Work task – Read through the listing, and wherever a line holds the word "mean", return it.

Data section –

* IrPt3Al4 (space group Pm): PET-OMat-S (machine-learned potential) average volume per atom 15 Å3/atom
* cubic Mn1 Te2 (space group #205): GGA-PBE average volume per atom 25 Å3/atom [experiment: volume = 27.89 Å³/atom (diffraction)]
* orthorhombic Al1 As6 Ga5 (space group #21), ε_biax = +1% in the (001) plane: MACE-MPA-0 (machine-learned potential) average volume per atom 24 Å3/atom
* perovskite KCoF3: GGA-PBEsol average volume per atom 13 Å3/atom [experiment: volume = 13.49 Å³/atom (diffraction)]
* ScInN2 (space group P3m1): GGA-PBE average volume per atom 15 Å3/atom
* monoclinic As2 Nb3 P2 Ta1 (space group #8), ε_biax = -0.5% in the (001) plane: GGA-PBEsol average volume per atom 16 Å3/atom
* rhombohedral Li1 Na1 O6 Ta2 (space group #146), ε_biax = -2% in the (10-10) plane: SevenNet-l3i5 (machine-learned potential) average volume per atom 11 Å3/atom
* luzonite-type In0.25Ga0.75P: PET-OMAD-S (machine-learned potential) average volume per atom 21 Å3/atom
* cubic Ag1 Zr3 (space group #221): MACE-MPA-0 (machine-learned potential) average volume per atom 21 Å3/atom [experiment: Ag1 Zr3 (P4/mmm): volume = 20.78 Å³/atom (diffraction)]
* rhombohedral Ca1 Ni4 S8 (space group #166): PET-OMat-S (machine-learned potential) (remark: not the ground state) average volume per atom 20 Å3/atom
* NbW4C5 (space group P-6m2): MACE-MPA-0 (machine-learned potential) average volume per atom 10 Å3/atom
* monoclinic ordered Ge2.5Sn0.5N4 (space group #6), ε_biax = -0.5% in the (100) plane: GGA-PBE average volume per atom 13 Å3/atom
* BaSrHfZrO6 (space group P2/m), at 8 GPa: r²SCAN average volume per atom 14 Å3/atom
* tetragonal Cd1 O2 Sn1 (space group #99): DFT-LDA average volume per atom 16 Å3/atom
* monoclinic O6 Se2 Ti1 (space group #14), ε_biax = +3% in the (100) plane: SevenNet-0 (machine-learned potential) average volume per atom 16 Å3/atom [experiment: unstrained O6 Se2 Ti1 (P21/c): volume = 13.75 Å³/atom (diffraction)]
* orthorhombic N2 V1 W1 (space group #25), -1.6% axial strain in the [001] direction: r²SCAN average volume per atom 9 Å3/atom
* InGaAl2P4 (space group P3m1): MACE-MPA-0 (machine-learned potential) average volume per atom 22 Å3/atom
* B4NPAs2 (space group P-42m): GFN1-xTB (tight binding) average volume per atom 11 Å3/atom
* orthorhombic Ge1 Nb2 Si2 Zr1 (space group #65), under 15 GPa pressure: GGA-PBE average volume per atom 15 Å3/atom
* monoclinic Ge2 Ir1 Ni3 Si2 (space group #6), ε_biax = +3% in the (100) plane: GGA-PBEsol average volume per atom 14 Å3/atom
* Pt2GeSi (space group Pmn21), -1.5% uniaxial strain along [010]: GGA-PBEsol average volume per atom 15 Å3/atom
* tetragonal Ba1 Ca1 O6 Zr2 (space group #123): GGA-PBEsol average volume per atom 14 Å3/atom
* trigonal Sn1 Ti1 (space group #164): PET-OMat-S (machine-learned potential) average volume per atom 24 Å3/atom
* GaB2N3 (space group P3m1): GGA-PBEsol average volume per atom 8 Å3/atom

Computed values

Within HSE06+D3, Hg2InGaAl2S8 in P-4 is found to have a net magnetic moment of 0.00 μB per atom.

Ba1 La1 Mg1 O6 Ru1 in I-4 was studied in r²SCAN, where its net magnetic moment equals 0.00 μB per atom.

Within r2SCAN+rVV10, CaP2O6 in C2/c is found to have a net magnetic moment of 0.00 μB per atom.

Within r²SCAN, Ge5 Tc3 in P-4n2 is found to have a net magnetic moment of 0.12 μB per atom.

Within HSE06+D3, Cs4Zn3As2S2 in Pccm is found to have a net magnetic moment of 0.00 μB per atom.

Within r²SCAN, Cu3 La1 O12 Rh4 in Im-3 is found to have a net magnetic moment of 0.00 μB per atom.

Within r2SCAN+rVV10, Ba2 Rb2 Te3 in P2₁3 is found to have a net magnetic moment of 0.00 μB per atom.

In1 O5 Sr1 V1 in C2/c was studied in r²SCAN, where its net magnetic moment equals 0.00 μB per atom.

Ca1 Cu11 in I4₁/amd was studied in r²SCAN, where its net magnetic moment equals 0.00 μB per atom.

Within r²SCAN, Zr36Ni11N12I in Pmm2 is found to have a net magnetic moment of 0.00 μB per atom.

B2 Cr1 O6 Zn1 in R-3 was studied in r2SCAN+rVV10, where its net magnetic moment equals 0.20 μB per atom.

Co1 Nb1 in Pm-3m was studied in r²SCAN, where its net magnetic moment equals 0.93 μB per atom.

Within r²SCAN, O7 Sn2 Ta2 in C2/c is found to have a net magnetic moment of 0.00 μB per atom.

Cs3LiCu2Te2S in Cmcm was studied in r2SCANh, where its net magnetic moment equals 0.00 μB per atom.

Within LDA, YZr3N4 in Pm-3m is found to have a net magnetic moment of 0.00 μB per atom.

Within r²SCAN, Bi14 O24 Ru1 in I-4 (remark: the magnetic order is undecided) is found to have a net magnetic moment of 0.05 μB per atom.

ordered Rb₀.₅Na₀.₅Tl₃Sr₆O₈ in P3m1 was studied in r2SCAN+rVV10, where its net magnetic moment equals 0.00 μB per atom.

Within r2SCAN0, ordered Sr₂Mg₀.₅Zn₀.₅Pt₃F₁₈ in P-1 is found to have a net magnetic moment of 0.00 μB per atom.

Ba1 Li4 Zn1 in Pmmm was studied in r²SCAN, where its net magnetic moment equals 0.00 μB per atom.

Nb3 O6 Sc1 in P6₃/mcm was studied in GGA-PBEsol, where its net magnetic moment equals 0.00 μB per atom.

Al2 Be1 P4 Si1 in I-42m was studied in r²SCAN, where its net magnetic moment equals 0.00 μB per atom.

Within r²SCAN, Mg1 Mn1 Sc4 Te8 in F-43m (remark: the magnetic order is undecided) is found to have a net magnetic moment of 0.36 μB per atom.

F36 Na11 Rh6 Tl1 in P3 was studied in r²SCAN (remark: the magnetic order is undecided), where its net magnetic moment equals 0.04 μB per atom.

Within HSE, Ga5IrSi3O15 in P21/m is found to have a net magnetic moment of 0.00 μB per atom.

{"compound": "YPd2O4", "space_group": "I41/a", "system": "r2SCAN structure", "method": "DFT (r2SCAN)", "ballistic conductance per unit area across the (001) plane [×10¹⁵ S/m²]": 0.0328, "ballistic conductance per unit area across the (100) plane [×10¹⁵ S/m²]": 0.301, "ballistic conductance per unit area across the (110) plane [×10¹⁵ S/m²]": 0.388, "ballistic conductance per unit area across the (101) plane [×10¹⁵ S/m²]": 0.263, "ballistic conductance per unit area across the (111) plane [×10¹⁵ S/m²]": 0.359}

Formula & Space group & Functional & Result \\
\hline
K$_{3}$VO(CO$_{3}$)(O$_{2}$)$_{2}$ & Cm, monoclinic & r²SCAN & mean Bader basin volume (K) 19.4 Å³; mean Bader basin volume (V) 6.5 Å³; mean Bader basin volume (C) 3.6 Å³; mean Bader basin volume (O) 15.3 Å³ \\
LiAg$_{2}$PuO$_{4}$ & P2/m, monoclinic & r²SCAN+U & formation energy -1.83 eV/atom \\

Calculated properties

low-density amorphous structure of InGaZnO$_{4}$ at 4.75 grams per cubic centimetre, O atom (bonded to 2 In, 1 Ga and 1 Zn; 2.52 Å from the defect) at an O vacancy holding two H (charge 0; as two H on metals; the missing O was bonded to 2 In and 1 Ga; nearest metals Ga at 1.7 Å, In at 2.0 Å, In at 2.4 Å, Ga at 3.3 Å and Zn at 3.8 Å) by HSE06 on r2SCAN geometries (remark: such values missed their lab check; a learned potential made the glass) → quadrupole coupling C_Q of ¹⁷O 4.38 MHz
First-principles data

When the (010) surface of TiSi (Cmmm) (16.4 Å film) is calculated with WC, the electronic DOS in a window of about ±0.2 eV centered on the Fermi energy is 0.647 states/eV per atom.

{"compound": "AuLaO2", "space_group": "P63/mmc", "method": "MACE-MPA-0 (machine-learned potential)", "V/N [A^3/atom]": 19.6}
{"compound": "alpha-titanium", "space_group": "P63/mmc", "measured": "volume = 17.66 Å³/atom (diffraction)", "method": "LDA", "V/N [A^3/atom]": 16.1}
{"compound": "IrRu2Hf3", "space_group": "P4/mmm", "method": "HSE06", "V/N [A^3/atom]": 17.0}
{"compound": "NbMoSe4", "space_group": "R3m", "system": "1 + 1 superlattice", "method": "rSCAN", "remark": "doubtful: it includes the strain energy of another functional's geometry", "formation energy from the elements [eV per atom]": -0.86}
crystal & space group & case & method & result & experiment \\
\hline
Ta-Nb-Co-Mo compound TaNbCo$_{4}$Mo$_{2}$ & P$\bar{4}$m2 & +1.5% biaxial strain in the (001) plane, other dimensions held & OFR2 & electronic density of states near the Fermi level (within about 0.2 eV) 1.391 states/eV per atom & - \\
Au-Pt compound Au$_{4}$Pt$_{3}$ & Imm2 & - & PET-OMat-S (machine-learned potential) & bulk elastic modulus 175 GPa & - \\
YSc₄BN₆ & No. 10 & - & r²SCAN & density 4.418 g cm⁻³; average nearest-neighbor distance ⟨d$_{NN}$⟩ 2.118 angstrom; lattice constant a 5.605 angstrom; unit-cell parameter b 3.082 angstrom; c 7.929 angstrom; lattice parameter β (conventional cell) 93.97 degrees & - \\
MgCo$_{2}$Ge (magnesium cobalt germanide) & P4/mmm & - & MACE-MPA-0 (machine-learned potential) & bulk elastic modulus 142 GPa & - \\
Ag2In2SnSb & R3m & - & DFT-LDA & enthalpy of formation 0.04 eV per atom & - \\
USb$_{2}$ (uranium antimonide) & P4/nmm & - & r²SCAN & average volume per atom 27.5 Å^3/atom & volume 26.59 Å³/atom (diffraction) \\
Mn$_{2}$CoSi$_{3}$ (manganese cobalt silicide) & Cmmm & +4.5% uniaxial strain along [100], other dimensions held & r²SCAN & electronic density of states near the Fermi level (within about 0.4 eV) 0.414 states/eV per atom; maximum spin magnetic moment on a single atom 2.332 μ_B; uniaxial tensile stress (negative in compression) 11.90 GPa & - \\
ordered Ge$_{0.3}$Si$_{0.7}$ & Cm & - & HSE & theoretical E$_{g}$^dir 1.530 eV & - \\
Simulation summary

* NaLiTa$_{2}$O$_{4}$ (P$\bar{3}$m1): DFT-PBE a 2.941 Å, unit-cell edge length c 11.16 Å, theoretical density 9.052 g/cc, mean distance to the closest neighbouring atom 2.174 Å, shortest center-to-vertex distance in the Ta coordination polyhedron 2.157 Å, largest Ta–ligand distance in the first coordination shell 2.161 Å
* Au (Fm-3m): revPBE V/N 19 Å^3/atom; vs experimental value: volume 16.96 Å³/atom (diffraction)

| Compound | Space group | System | Method | Result |
|---|---|---|---|---|
| V4GaAlN2 | P-6m2 | (0001) surface | DFT-r2SCAN | surface energy γ 2.5 J m⁻² |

Final answer –
K$_{3}$VO(CO$_{3}$)(O$_{2}$)$_{2}$ & Cm, monoclinic & r²SCAN & mean Bader basin volume (K) 19.4 Å³; mean Bader basin volume (V) 6.5 Å³; mean Bader basin volume (C) 3.6 Å³; mean Bader basin volume (O) 15.3 Å³ \\
* NaLiTa$_{2}$O$_{4}$ (P$\bar{3}$m1): DFT-PBE a 2.941 Å, unit-cell edge length c 11.16 Å, theoretical density 9.052 g/cc, mean distance to the closest neighbouring atom 2.174 Å, shortest center-to-vertex distance in the Ta coordination polyhedron 2.157 Å, largest Ta–ligand distance in the first coordination shell 2.161 Å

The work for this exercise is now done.